After a long while (10+ years) of periodically checking for 2.75"/70mm throw sliders to fill the gaps on the Langevin AM301, I finally stumbled across an auction for unused Duncan Slidelines and decided to procure one for every channel.

Granted, these are 100K lin as opposed to 50K log, but this gives me an excuse to fumble around with changing the law via external resistor AND to finally dive into this unit.

Off with its face!

This explains some of the non-functional channels, some others have fader assemblies that are breaking apart (not pictured, yet).

Better oust these old electrolytics while I'm at it.

Here's a shot of the stock wiring.

Here's someone's mod, I guess. Dual gang to unify two channels across one fader? It does explain why there has been an empty slot staring back at me as long as I have owned this thing. Mind you, I don't think this "fix" is still functional. Was it ever?

The stems on these faders are slightly smaller than the stock Slidelines, meaning I will be going with another sort of cap (I know I mentioned seeking some red Rollo looking caps last time). Onward & upward.

Monday, November 17, 2014

Here I am, working around the inherent constraints of SMT componentry for use in your garden variety free form "rat's nest" point to point build.

Saturday, November 15, 2014

Found out what was rattling around in my old Pioneer SR-101, something sheared the top of a 6BM8.

More inspiration to stop gigging the antiques.

Saturday, November 08, 2014

Whew! So I have to remind myself how HTML works every time I post. Clearly I'm not being active enough, but rest assured, the wheels have been turning in the background. I've got a couple "filler" angles I can exploit, and while I detest the notion of coughing up fluff, if I have to stop and think about how to break a new paragraph something has to give.

Anyway, been tearing down some organs lately and have wound up (literally) wading through piles of interesting parts.

Low tech switch design. Left depicts an open condition, right depicts an operational failure. Easy fix, of course; sort of like brushing the bugs out of an early computer.

Lots of gritty potential.

More 1970s analog drum machine guts!

Daughterboard sounds as follows: #5 = BASS, #3 = SNARE, #4 = CLAVE, #6 = CONGA. Presumably the BRUSH, CYMBAL & SANDBLOCK (?) are handled on the inductor laden side of the main board.

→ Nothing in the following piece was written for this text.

We ran LAK on r2SCAN geometries on a Zn atom (bonded to 4 O; to 5 O without the defect; 3.50 Å from the defect) at an O vacancy holding two H (charge 0; as two H on metals; the missing O was bonded to 1 In, 1 Ga and 1 Zn; nearest metals Zn at 2.1 Å, In at 2.1 Å, Zn at 2.7 Å, Ga at 3.0 Å and Ga at 3.1 Å) in melt-quenched amorphous InGaZnO4 (quench rate 3 K/ps) (remark: such values missed their lab check; a learned potential made the glass) and found that its zinc-67 quadrupolar coupling C_Q is 13.5 MHz.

I'm a bit apprehensive about snare being built around the same circuit topology as bass & conga (the daughterboards are identical PCBs stuffed with different values), but whatever the sounds I have to thank the good people at Gulbransen for clearly labelling voltage supply points, etc.

I guess I should mention that the lowest daughterboard in that picture is a signal amplifier, not a one shot oscillator. I'm too fond of individual outputs to leave that section alone, but I'm certain it will see use in some capacity.

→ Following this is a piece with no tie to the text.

ωB97X-D3(BJ) predicts that gaseous SnF(dmamp)⁻ (doublet, rearranged, anion of: (1-dimethylamino-2-methyl-2-propoxo)fluorotin) has a Sn-F internuclear distance of 2.042 Å, a Sn-O internuclear distance of 2.063 Å and a Sn-N internuclear distance of 4.572 Å. ωB97X-D3(BJ) predicts that gaseous SnFI⁺ (doublet, cation of: fluoroiodotin) has a Sn-F internuclear distance of 1.912 Å, a Sn-I internuclear distance of 2.928 Å and an angle between the Sn–F and Sn–I bonds of 77 °. ωB97X-D3(BJ) gives gaseous SnFBr⁻ (doublet, anion of: bromofluorotin) a Sn-F internuclear distance of 2.014 Å, a Sn-Br internuclear distance of 2.646 Å and an angle between the Sn–Br and Sn–F bonds of 96 °. PBE0-D3(BJ) gives gaseous SnF4(thf) (thf: tetrahydrofuran) a Sn-F bond distance, center to ligand of 1.906 Å, a Sn-O bond distance, center to ligand of 2.203 Å, an IAO charge on the central Sn of 2.16 e and a central-atom Sn charge from Bader charge analysis of 2.75 e. ωB97X-D3(BJ) predicts that gaseous SnF3(OH)⁺ (doublet, cation of: trifluoro(hydroxo)tin) has a r(Sn-F) (center to ligand) of 1.850 Å, a Sn-O internuclear distance of 2.201 Å, a θ_min(F–Sn–F) of 118 °, a max. bond angle F-Sn-F of 120 °, a min ∠F-Sn-O of 95 ° and a θ_max(F–Sn–O) of 99 °. ωB97X-D3(BJ) predicts that gaseous SnF(NH2)2 (name: diamidofluorotin) has a Sn-F internuclear distance of 1.939 Å, a r(Sn-N) (center to ligand) of 2.034 Å, a min ∠F-Sn-N of 101 °, a θ_max(F–Sn–N) of 102 ° and a bond angle ∠(N–Sn–N) of 107 °. ωB97X-D3(BJ) gives gaseous SnF⁺ (singlet, cation of: tin monofluoride) a Sn-F internuclear distance of 1.874 Å. PBE0-D3(BJ) predicts that gaseous SnF4(CO) has a Sn-F bond distance, center to ligand of 1.889 Å, a Sn-C bond distance, center to ligand of 2.624 Å, an IAO charge on the central Sn of 2.15 e and a central-atom Sn charge from Bader charge analysis of 2.72 e. ωB97X-D3(BJ) predicts that gaseous SnFBr2⁻ (singlet, anion of: dibromofluorotin) has a Sn-F internuclear distance of 1.986 Å, a r(Sn-Br) (center to ligand) of 2.612 Å, a bond angle ∠(Br–Sn–Br) of 97 ° and an angle between the Sn–Br and Sn–F bonds of 95 °. ωB97X-D3(BJ) predicts that gaseous SnF2(NH2)2⁻ (doublet, anion of: diamidodifluorotin) has a r(Sn-F) (center to ligand) of 2.068 Å, a r(Sn-N) (center to ligand) of 2.056 Å, a bond angle ∠(F–Sn–F) of 175 °, an angle between the Sn–F and Sn–N bonds of 91 ° and a bond angle ∠(N–Sn–N) of 111 °. ωB97X-D3(BJ) predicts that gaseous SnF3I⁺ (doublet, cation of: trifluoroiodotin) has a r(Sn-F) (center to ligand) of 1.864 Å, a Sn-I internuclear distance of 2.758 Å, a θ_min(F–Sn–F) of 114 °, a max. bond angle F-Sn-F of 117 °, a min ∠F-Sn-I of 98 ° and a θ_max(F–Sn–I) of 105 °.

Once I scrape the dust off this it'll be a snap to try out.

Sunday, August 03, 2014

Playing at an outdoor fest next weekend and have wound up supplying the low frequency component of the PA system, which will be run by someone else. The last time the bins were cut loose outdoors this happened. Fortunately a while back I wound up with a PCB for a stereo 3 way crossover that appears to be based on the Linkwitz Riley circuit, so I decided to build it with crossover points of 40 and 120 Hz.

Of course, it would appear as if the capacitor type I had on hand with sufficient quantity (for matching) and value (1uf, to maintain a reasonable range for resistance) is a touch larger than original design...

...which led to something of a congested stuff.

I figure I can use the low range of <40 Hz to throw away subsonics (and audible stuff below the horn loading of my bass bins, sorry) in a live setting, and route that to CV stuff in a studio. Not saying I'll opt to shave deep lows in a recording atmosphere, don't be silly, it's just nice to have the ability to prune a branch in that manner.

Of course, if I REALLY like it, I may go crazy and build one with DOAs.